Monday 8th of June 2015

Dear K,

I have been a a strong supporter of REITS as it fufils me of being a shadow landlord. 2 things I would need your advice:

1. If REITS need to beef up their assets, can they only do so via cash calls from the stakeholders themselves? Dont they have remaining of 10% which goes into their war chest for such purposes?

2. Even when REITS purchases new properties regardless 10 or 30 years balance LH, this will amend the average leasehold of their PF, which I am the shareholder, I shall track if the PE is lesser than the overall average LH. Isnt this safe enough such that the price I paid today will be returned before the PF matures?

Please pen your critical comments on my naive thoughts.

J

Kyith

Thursday 11th of June 2015

Hi James,

1) the 10% do go to retained, but bear in mind many from time to time do distrbute 100% and as such there is no avenue to beef up. I suppose debt is out of the equation since it puts the balance sheet in a worse off position. thus they can do a placement when the share price is high to acquire, or they could dilute and do a preference share issue, which is somewhat like a hybrid debt/equity issue. either way it depends on whether the manager do something for our good, or they dunno what they are doing. some of these are financial engineering which can be to our advantage and disadvantage.

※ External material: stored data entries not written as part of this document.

O 2.255 7.481 15.108
O 3.963 11.103 15.065
O 10.772 11.097 15.119
O 6.23 0.302 15.403
O 8.139 1.987 15.464
Si 1.601 8.887 15.597
O 1.557 0.515 15.698
O 10.255 4.829 15.729
O 8.987 9.203 15.717
Si 8.377 7.692 15.789
O 11.546 8.748 16.11
Si 10.371 9.888 16.14
Si 6.835 1.488 16.319
Si 2.935 11.216 16.301
O 6.907 7.756 16.446
O 5.832 2.755 16.506
Si 4.462 3.628 16.509
O 4.669 5.213 16.699
O 2.493 9.696 16.696
O 9.239 6.843 16.886
Si 10.305 5.659 17.12
O 0.302 6.294 17.411
O 3.467 0.441 17.536
O 3.386 3.083 17.576
O 4.67 7.748 17.639
O 10.275 10.512 17.605
O 7.149 0.856 17.766
Si 6.195 8.316 17.776
O 6.423 9.908 17.804
Si 4.273 6.198 17.928
O 2.723 6.087 18.277
Si 3.047 1.748 18.414
O 10.001 4.712 18.424
Si 1.225 6.396 18.741
Si 7.006 11.11 18.722
O 1.48 1.646 18.76
O 5.166 5.644 19.157
O 6.747 7.736 19.202
Si 10.028 10.713 19.18
O 1.174 7.85 19.425
O 8.426 10.769 19.432
O 10.662 0.506 19.617
O 3.974 1.778 19.72
O 0.685 5.315 19.813
O 5.858 11.341 19.831
Si 10.777 4.458 19.856
Si 0.402 1.512 19.971
Si 6.246 6.446 20.045
O 10.691 9.498 20.017
O 11.157 2.933 20.155
O 7.498 5.503 20.376
O 1.81 10.167 20.445
Si 0.696 8.973 20.461
Si 4.816 0.795 20.684
O 9.881 4.909 21.123
O 1.213 1.021 21.301
O 5.482 6.806 21.443
O 5.893 1.697 21.477
O 3.693 0.003 21.577
Si 2.216 11.236 21.616
Si 8.375 5.035 21.65
O 5.242 4.181 21.938
O 0.595 8.447 21.999
O 7.769 3.602 22.181
Si 6.267 2.992 22.35
Si 5.035 5.683 22.522
O 8.3 6.194 22.801
O 3.534 5.809 23.045
O 1.745 10.562 23.035
Si 0.758 9.287 23.375
O 5.965 5.806 23.847
O 6.041 2.472 23.878
O 10.784 9.778 23.912
Si 7.343 6.585 24.06
O 10.138 0.678 24.286
O 1.667 4.743 24.33
O 7.062 8.148 24.302
O 11.25 2.973 24.38
Si 3.198 5.183 24.51
O 8.286 10.385 24.464
O 3.517 1.413 24.559
O 1.326 8.35 24.565
O 10.639 5.468 24.744
Si 9.818 10.741 24.759
Si 4.784 2.428 24.867
O 4.09 3.876 24.894
Si 0.306 4.36 25.032
Si 11.088 1.599 25.167
Si 7.266 9.425 25.288
O 8.076 6.009 25.405
O 1.117 1.058 25.653
O 3.467 6.229 25.66
O 5.94 10.225 25.7
Si 9.653 6.199 25.787
Si 2.75 1.087 25.951
O 10.115 7.71 25.993
Si 1.386 8.209 26.165
O 5.197 1.834 26.344
O 9.981 10.76 26.382

A periodic cell (Hf50NO177Si39, charge +1), relaxed in r2SCAN:
267
Lattice="11.4649 0 0 0.1224 11.5557 0 0 0 26.6217" pbc="T T T"
O 0.522 4.088 0.028
O 2.885 8.657 0.048
O 10.489 1.834 0.066
O 7.947 8.869 0.109
O 3.454 11.331 0.076
O 1.194 6.734 0.202
O 6.12 4.182 0.281
O 2.775 2.308 0.488
O 9.655 5.302 0.546
O 0.596 9.312 0.481
O 7.46 0.279 0.593
O 5.488 7.04 0.722
Hf 5.686 11.429 0.652
Hf 3.576 6.806 0.897
Hf 10.002 9.039 0.951
Hf 0.774 2.258 1.189
Hf 7.735 4.529 1.208
Hf 9.123 0.82 1.374
Hf 4.706 3.213 1.357
Hf 2.407 10.114 1.516
Hf 0.136 5.604 1.564
O 1.188 0.334 1.748
O 3.605 4.938 1.734
Hf 6.835 8.022 1.668
O 8.3 2.725 1.781
O 5.86 9.763 1.876
O 10.638 7.382 1.991
O 5.471 1.481 2.347
O 7.752 6.197 2.45
O 10.128 10.724 2.373
O 0.915 3.798 2.52
O 3.293 8.382 2.539
O 10.813 1.78 2.717
O 8.621 8.703 2.728
O 6.295 4.064 2.806
O 1.66 6.302 2.829
O 3.848 10.997 2.765
O 3.54 2.889 3.209
O 10.34 5.159 3.235
O 1.247 9.768 3.248
O 8.142 0.597 3.266
O 5.887 7.616 3.481
Hf 0.222 0.035 3.621
Hf 7.147 2.336 3.659
Hf 2.627 4.661 3.672
Hf 9.511 7.009 3.699
Hf 4.841 9.391 3.723
Hf 3.978 1.091 3.999
Hf 10.862 3.392 4.125
Hf 1.778 7.97 4.102
Hf 8.675 10.346 4.078
Hf 6.331 5.729 4.152
O 1.937 0.834 4.39
O 8.855 3.082 4.489
O 4.329 5.432 4.469
O 6.661 10.07 4.452
O 11.231 7.62 4.556
O 5.87 1.36 5.021
O 10.552 10.607 5.029
O 1.312 3.687 5.082
O 8.228 5.978 5.107
O 3.653 8.296 5.141
O 11.155 1.525 5.324
O 4.38 10.776 5.332
O 6.604 3.831 5.378
O 2.07 6.132 5.409
O 8.963 8.437 5.401
O 3.599 2.101 5.884
O 10.501 4.424 5.942
O 1.37 9.028 5.905
O 8.287 11.357 5.92
O 5.974 6.645 6.05
Hf 1.599 1.8 6.254
Hf 8.486 4.116 6.325
Hf 3.942 6.404 6.35
Hf 10.867 8.673 6.337
Hf 6.288 11.017 6.275
Hf 9.909 0.493 6.674
Hf 5.32 2.797 6.691
Hf 3.116 9.714 6.71
Hf 0.767 5.122 6.75
Hf 7.713 7.395 6.786
O 2.14 11.508 7.023
O 8.969 2.304 7.127
O 4.376 4.584 7.136
O 6.735 9.181 7.103
O 11.281 6.896 7.203
O 10.871 10.353 7.637
O 6.222 1.109 7.653
O 1.652 3.415 7.701
O 8.574 5.706 7.769
O 4.023 8.018 7.75
O 0.105 1.355 7.946
O 4.79 10.582 7.921
O 7.003 3.687 7.997
O 2.462 5.973 8.02
O 9.365 8.252 8.122
O 8.84 0.18 8.516
O 4.273 2.483 8.529
O 2.018 9.372 8.476
O 11.151 4.767 8.594
O 6.669 7.096 8.698
Hf 1.107 11.184 8.845
Hf 7.909 1.966 8.905
Hf 5.691 8.876 8.93
Hf 3.314 4.255 8.953
Hf 10.238 6.547 9.085
Hf 4.726 0.658 9.269
Hf 0.17 2.963 9.348
Hf 9.381 9.973 9.315
Hf 7.056 5.251 9.418
Hf 2.545 7.614 9.373
O 2.714 0.317 9.65
O 7.423 9.636 9.704
O 0.558 7.233 9.801
O 9.641 2.564 9.86
O 5.045 4.94 9.884
O 11.279 10.158 10.201
O 6.598 0.92 10.257
O 2.025 3.224 10.309
O 8.881 5.455 10.412
O 4.454 7.786 10.388
O 7.333 3.361 10.549
O 5.166 10.297 10.502
O 0.451 1.039 10.574
O 2.757 5.694 10.654
O 9.797 7.789 10.946
O 2.179 8.903 11.039
O 4.325 1.67 11.073
O 11.261 4.056 11.175
O 8.993 11.043 11.155
Hf 2.329 1.235 11.513
O 6.631 6.148 11.547
Hf 0.239 8.432 11.543
Hf 9.254 3.699 11.6
Hf 7.075 10.543 11.591
Hf 4.612 5.99 11.651
Hf 6.114 2.311 11.794
Hf 3.906 9.516 11.9
Hf 10.786 11.554 11.895
Hf 1.541 4.598 12.032
Hf 8.307 7.008 12.284
O 7.466 8.782 12.268
O 3.007 11.155 12.338
O 4.933 3.927 12.534
O 1.2 7.052 12.729
O 10.976 9.802 12.731
O 2.512 2.89 12.834
O 7.198 0.819 12.873
N 9.635 1.758 12.887
O 9.592 5.238 13.023
O 3.874 7.764 12.986
O 7.587 3.268 13.103
O 5.48 10.574 13.083
O 0.685 0.633 13.212
O 3.145 5.49 13.245
O 10.463 2.857 13.44
O 4.773 1.647 13.621
Si 3.948 3.111 13.572
Si 2.568 6.969 13.624
Si 8.14 1.867 13.733
O 0.611 4.724 13.796
Si 10.547 4.432 14.102
Si 5.036 0.1 14.25
O 8.189 7.009 14.257
O 1.585 9.832 14.353
Si 0.829 11.297 14.556
O 3.753 3.529 15.075
O 3.913 11.101 15.065
O 2.321 7.439 15.152
O 10.8 11.003 15.153
O 8.099 1.848 15.348
O 6.148 0.285 15.392
O 9.074 9.024 15.626
O 10.24 4.504 15.678
Si 8.374 7.559 15.745
Si 1.663 8.838 15.651
O 1.526 0.446 15.782
Si 10.397 9.766 16.138
O 0.152 8.678 16.184
Si 6.802 1.456 16.288
Si 2.945 11.191 16.345
O 5.853 2.765 16.461
Si 4.482 3.642 16.506
O 6.958 7.707 16.492
O 4.697 5.222 16.716
O 9.24 6.607 16.744
O 2.55 9.658 16.744
Si 10.293 5.427 17.034
O 0.28 6.099 17.317
O 3.485 0.439 17.563
O 3.431 3.085 17.588
O 4.687 7.756 17.628
O 10.155 10.344 17.603
O 7.142 0.847 17.735
Si 6.217 8.302 17.786
O 6.457 9.892 17.794
Si 4.256 6.216 17.923
O 2.692 6.129 18.225
Si 3.059 1.759 18.422
O 9.983 4.54 18.376
O 1.484 1.69 18.736
Si 1.165 6.307 18.667
Si 7.003 11.111 18.711
O 5.104 5.67 19.186
O 6.737 7.731 19.227
Si 9.997 10.666 19.165
O 0.99 7.75 19.367
O 10.691 0.458 19.47
O 8.407 10.804 19.46
O 0.676 5.194 19.734
O 3.95 1.784 19.752
Si 10.755 4.359 19.824
O 5.837 11.348 19.795
Si 0.398 1.458 19.923
Si 6.22 6.441 20.059
O 10.645 9.493 20.067
O 11.119 2.847 20.203
O 7.462 5.473 20.356
Si 0.636 8.885 20.445
O 1.805 10.029 20.409
Si 4.793 0.769 20.682
O 9.857 4.882 21.061
O 1.194 0.901 21.232
O 5.856 1.658 21.508
O 5.487 6.8 21.47
O 3.798 11.477 21.528
Si 8.359 5.005 21.618
Si 2.205 11.127 21.558
O 5.24 4.166 21.947
O 0.558 8.365 21.99
O 7.762 3.567 22.148
Si 6.258 2.968 22.35
Si 5.039 5.667 22.538
O 8.293 6.16 22.775
O 1.739 10.481 22.989
O 3.537 5.798 23.057
Si 0.738 9.228 23.355
O 6.055 2.473 23.888
O 5.973 5.793 23.859
O 10.776 9.753 23.893
Si 7.355 6.572 24.046
O 10.159 0.662 24.28
O 1.676 4.723 24.341
O 7.081 8.139 24.291
O 11.244 2.971 24.386
Si 3.202 5.177 24.523
O 8.291 10.382 24.462
O 3.531 1.417 24.564
O 1.31 8.318 24.564
O 10.655 5.476 24.747
Si 9.827 10.727 24.751
Si 4.797 2.431 24.876
O 4.103 3.879 24.91
Si 0.308 4.356 25.038
Si 11.095 1.592 25.168
Si 7.275 9.415 25.284
O 8.094 6.005 25.39
O 1.128 1.06 25.649
O 3.467 6.23 25.667
O 5.949 10.217 25.7
Si 9.664 6.205 25.788
Si 2.758 1.095 25.954
O 10.125 7.714 25.998
Si 1.385 8.208 26.166
O 5.209 1.841 26.353
O 9.99 10.752 26.373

2) i think PE is not a good guage consider part of depreciation is paid out. Price to RNAV and debt to asset, debt to cash flow are good gauge. the problem is that if you want safe, you have to appreciate the asset or RNAV.a price ot RNAV might look very lor or at a discount, but if the RNAV is at a euphoric time, then in actual fact you do not have a discount at all. in this case you were thinking u are safe, but turns out you are not, which is a shock factor that is amplified.

Betcour

Sunday 7th of June 2015

This is the reason I do not invest in REIT whose properties have mostly short land lease (less than 30 years), as they smell too much of financial engineering, offering higher short term returns at the price of falling NAV (and most likely, regular cash calls to renew the property portfolio).

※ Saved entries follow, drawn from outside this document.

Sn 4.493 -11.889 6.049
Zn 4.312 -7.381 6.048
Zn 4.275 -15.976 6.082
Zn 8.558 -11.677 6.09
Zn -0.027 -11.648 6.072
Sn 0.257 -7.599 6.051
As 4.496 -14.039 7.559
As 0.249 -9.741 7.574
Sb 4.3 -9.532 7.564
Zn 6.416 -14.118 9.074

Se in place of one As atom (As31Sb32SeSn32Zn32, charge +1), relaxed in r2SCAN+rVV10:
128
Lattice="8.5449 8.5743 -12.127 -8.5449 8.5743 12.127 17.1496 0 -0.002" pbc="T T T"
Sb 8.534 7.613 -10.586
Sb 17.104 7.61 -10.605
Zn 6.399 7.355 -9.082
Zn 14.981 7.37 -9.079
Sn 10.92 7.572 -9.108
Sn 19.478 7.58 -9.104
As 6.641 5.437 -7.582
As 15.213 5.445 -7.584
Sb 14.967 9.522 -7.569
As 10.913 9.726 -7.589
As 19.492 9.732 -7.584
Sb 6.404 9.489 -7.541
Sn 4.489 5.269 -6.078
Sn 13.065 5.272 -6.075
Zn 8.562 5.477 -6.053
Zn 17.134 5.477 -6.057
Sn 8.786 9.564 -6.05
Sn 17.345 9.558 -6.072
Zn 12.838 9.774 -6.054
Zn 21.399 9.769 -6.042
Sb 17.122 3.321 -4.553
As 8.791 7.401 -4.552
As 17.36 7.401 -4.556
As 13.075 11.694 -4.551
Sb 8.555 3.323 -4.546
Sb 4.263 7.605 -4.539
Sb 12.825 7.613 -4.546
As 4.498 11.693 -4.546
Sb 8.551 11.903 -4.527
Sb 17.12 11.897 -4.541
Sn 2.355 3.285 -3.069
Sn 15.208 7.6 -3.054
Zn 6.429 3.089 -3.025
Zn 14.997 3.085 -3.039
Sn 10.928 3.291 -3.041
Zn 2.126 7.38 -3.018
Zn 10.706 7.373 -3.013
Sn 6.642 7.587 -3.04
Zn 6.419 11.665 -3.015
Zn 14.997 11.666 -3.019
Sn 2.346 11.868 -3.037
Sn 10.932 11.87 -3.034
As 6.658 1.162 -1.528
As 15.217 1.174 -1.519
Sb 6.422 5.243 -1.518
Sb 14.95 5.243 -1.533
As 2.4 5.435 -1.534
As 10.934 5.443 -1.52
Sb 2.122 9.529 -1.506
Sb 10.694 9.528 -1.51
As 6.655 9.738 -1.521
As 15.223 9.739 -1.519
Sb 6.415 13.818 -1.511
Sb 14.985 13.823 -1.512
As 2.365 14.022 -1.517
As 10.942 14.022 -1.515
Sn 0.206 5.379 -0.105
Sn 4.519 0.974 -0.011
Sn 13.07 0.966 -0.012
Zn 17.162 1.138 -0.024
Zn 8.567 1.189 0.016
Sn 8.787 5.274 -0.004
Zn 4.308 5.488 0.015
Zn 12.843 5.497 0.02
Sn 4.504 9.564 -0.016
Sn 13.071 9.561 -0.014
Zn -0.006 9.779 0.012
Zn 8.569 9.773 0.016
Sn 8.791 13.845 -0.01
Sn 0.212 13.854 -0.014
Zn 4.288 14.047 0.009
Zn 12.862 14.05 0.014
As 8.786 3.118 1.511
Se 0.167 3.182 1.518
Sb 4.285 3.322 1.501
Sb 12.827 3.32 1.498
As 4.524 7.412 1.506
As 13.083 7.414 1.514
Sb -0.011 7.623 1.546
Sb 8.558 7.615 1.523
As 0.231 11.701 1.512
As 8.805 11.695 1.512
Sb 4.281 11.898 1.521
Sb 12.852 11.898 1.522
As 4.522 15.972 1.508
As 13.085 15.974 1.516
Sn 6.645 3.293 3.038
Zn 6.435 7.373 3.049
Zn 14.995 7.376 3.044
Sn 2.384 7.589 3.022
Sn 10.934 7.585 3.024
Zn 2.155 11.666 3.039
Zn 10.725 11.663 3.041
Sn -1.92 11.862 3.02
Sn 6.657 11.867 3.023
Zn 2.209 3.098 3.076
Zn 10.701 3.085 3.054
Sn -2.035 3.279 3.109
As 6.661 5.449 4.547
As 2.381 9.74 4.539
As 10.95 9.737 4.54
Sb 10.706 5.244 4.553
Sb 2.133 5.258 4.557
As -1.909 5.459 4.56
Sb -2.146 9.525 4.556
Sb 6.422 9.527 4.553
Sb 2.143 13.814 4.554
Sb 10.716 13.814 4.551
Sn 0.232 9.556 6.049
Sn 8.801 9.553 6.047
Sn -4.079 5.273 6.068
Sn 4.515 5.272 6.059
Zn 0.015 5.476 6.092
Zn 8.58 5.477 6.081
Zn 4.296 9.765 6.075
Zn 12.868 9.762 6.07
As 0.246 7.408 7.574
As 8.818 7.406 7.574
Sb -4.286 7.617 7.593
Sb 4.287 7.614 7.589
As -4.032 11.689 7.566
As 4.527 11.692 7.569
Zn -6.418 7.369 9.112
Zn 2.162 7.368 9.112
Sn -1.903 7.581 9.084
Sn 6.67 7.586 9.083
Sb -6.398 9.538 10.614
Sb 2.149 9.526 10.617

Se in place of one As atom (As11Sb12SeSn12Zn12, charge +1), relaxed in HSE06:
48
Lattice="-4.2725 -8.5743 6.0635 4.2725 -8.5743 -6.0635 8.5898 -4.2871 6.062" pbc="T T T"
Sb 4.293 -9.549 -4.523
Sn 6.643 -9.572 -3.026
Sn 2.233 -5.292 -2.948
Sb 6.446 -11.894 -1.514
As 2.375 -11.731 -1.54
Sb 2.165 -7.642 -1.488
Sn 0.205 -11.771 -0.09
Zn 0.024 -16.012 -0.022
Sn 8.784 -11.894 -0.001
Zn 4.314 -11.667 0.01
Sn 4.512 -7.579 0.024
Sn 0.201 -3.294 0.004
Se 0.138 -13.95 1.51
As 8.768 -14.029 1.511
Sb 4.302 -13.842 1.49
As 4.508 -9.731 1.51
Sb 0.021 -9.535 1.543
Sb 8.578 -9.55 1.485
As 0.214 -5.444 1.503
Sb 4.311 -5.257 1.533
Zn 6.45 -18.351 3.017
Zn 10.716 -14.065 3.022
Sn 6.634 -13.847 3.026
Zn 6.451 -9.755 3.046
Sn 2.384 -9.559 3.034
Zn 2.156 -5.475 3.034
Sn -1.931 -5.292 3.002
Sn 6.654 -5.275 3.041
Zn 2.205 -14.035 3.058
As 6.644 -20.275 4.545
Sb 6.424 -16.187 4.528
As 2.347 -15.997 4.53
As -1.923 -11.691 4.548
As 6.639 -11.712 4.534
Sb -2.101 -7.598 4.547
As 2.366 -7.418 4.534
Sb 2.152 -11.877 4.552
Sb 6.457 -7.597 4.553
Zn 4.295 -15.938 6.065
Sn 4.505 -11.879 6.054
Zn 0.021 -11.682 6.086
Zn 8.579 -11.67 6.063
Sn 0.24 -7.601 6.059
Zn 4.309 -7.391 6.064
As 4.501 -14.011 7.57
As 0.221 -9.734 7.573
Sb 4.315 -9.554 7.564
Zn 6.438 -14.046 9.093

Se in place of one As atom (As11Sb12SeSn12Zn12, atomic moments summing to 0.6 μB), relaxed in HSE06:
48
Lattice="-4.2725 -8.5743 6.0635 4.2725 -8.5743 -6.0635 8.5898 -4.2871 6.062" pbc="T T T"
Sb 4.323 -9.534 -4.557
Sn 6.655 -9.573 -3.028
Sn 2.233 -5.374 -2.889
As 2.421 -11.652 -1.654
Sb 6.446 -11.897 -1.523
Sb 2.114 -7.706 -1.425
Sn 0.308 -11.865 -0.039
Sn 8.786 -11.882 -0.022
Zn 4.287 -11.653 -0.04
Sn 4.503 -7.6 0.02
Sn 0.21 -3.296 0.012
H 1.688 0.874 16.859
H 11.194 2.069 16.945
H 8.614 5.214 16.937
C 0.676 0.462 16.952
H 3.095 3.684 16.954
H 7.586 3.797 16.982
H -5.939 11.076 17.184
H 6.685 6.65 17.581
H 5.651 5.238 17.68
H -2.903 5.591 17.661
C -1.817 5.626 17.801
C 6.687 5.578 17.802
H 8.319 1.807 17.944
H -0.114 2.221 17.908
H 1.678 6.206 17.927
C 5.113 9.528 17.944
C 0.225 10.38 18.05
H 4.469 10.417 17.969
H 12.398 0.781 18.139
C -0.055 1.144 18.106
H 3.502 1.721 18.11
C 9.403 1.727 18.089
C 2.288 5.309 18.094
C 4.57 1.477 18.157
H -1.542 4.66 18.24
C -4.312 8.799 18.189
H 8.082 8.913 18.185
H 2.329 9.944 18.244
H 4.623 0.387 18.258
H 9.602 0.667 18.293
H -1.66 7.722 18.343
H 1.303 8.516 18.344
H 6.094 9.869 18.286
H 3.288 5.672 18.363
H -4.124 7.748 18.435
H -0.73 9.957 18.379
H 0.261 11.401 18.447
H 3.661 8.024 18.556
C 1.376 9.571 18.624
C -1.448 6.74 18.77
C 4.588 8.476 18.913
H 0.694 4.164 19.016
H -0.38 6.706 19.002
H 5.315 7.672 19.045
H -3.911 10.752 19.033
H 9.659 3.637 19.073
C 1.712 4.493 19.243
C 7.154 5.359 19.235
C 9.83 2.578 19.277
H 5.071 3.23 19.327
H -2.627 9.581 19.314
C -3.711 9.702 19.255
H 6.261 1.933 19.439
C 5.189 2.144 19.376
H 2.314 3.597 19.418
H 8.154 5.776 19.384
C 0.599 0.905 19.46
H 1.642 1.231 19.463
H 10.896 2.448 19.488
H 7.203 4.295 19.475
H -2.003 6.659 19.709
H 1.41 9.622 19.714
H -6.156 11.521 19.717
H 4.385 8.91 19.893
H 6.485 5.832 19.959
H 9.277 2.319 20.183
H 1.683 5.061 20.174
H -4.118 9.488 20.245
H 0.082 1.447 20.255
H 4.729 1.795 20.303
H 3.168 11.358 20.291
H -0.358 10.949 20.587
H 2.508 7.6 20.719
H -0.036 6.987 21.293
C 3.434 11.232 21.348
H 4.443 10.802 21.391
H -1.616 8.766 21.516
C -0.568 10.728 21.623
H 7.744 1.291 21.687
C 2.106 7.423 21.706
H 10.214 0.548 21.809
C 0.758 7.121 22.01
O 2.517 10.418 21.994
C -1.224 9.574 22.114
H 4.638 8.462 22.266
C 7.217 1.193 22.637
H 6.505 2.021 22.706
C -0.223 11.554 22.718
C 2.836 7.498 22.915
Hf 1.161 9.424 22.928
H 4.883 6.865 22.973
C 4.295 7.785 23.05
H 7.945 1.315 23.441
C 0.648 6.998 23.415
C -1.283 9.678 23.521
C -0.663 10.896 23.891
H -0.252 6.771 23.967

I'd rather take a 7% return with freehold properties than 9% with 20 yo land lease...

Kyith

Sunday 7th of June 2015

Hi Betcour, thanks for your point of view. To be fair in a recent the edge properties article, it does show that perhaps we are a bit over the top on free hold versus leasehold. The premium of freehold does fluctuates but is around 14%.

Having said that, i am puzzled if if i view each property purchase in terms of IRR, buying short lease properties is justifiable.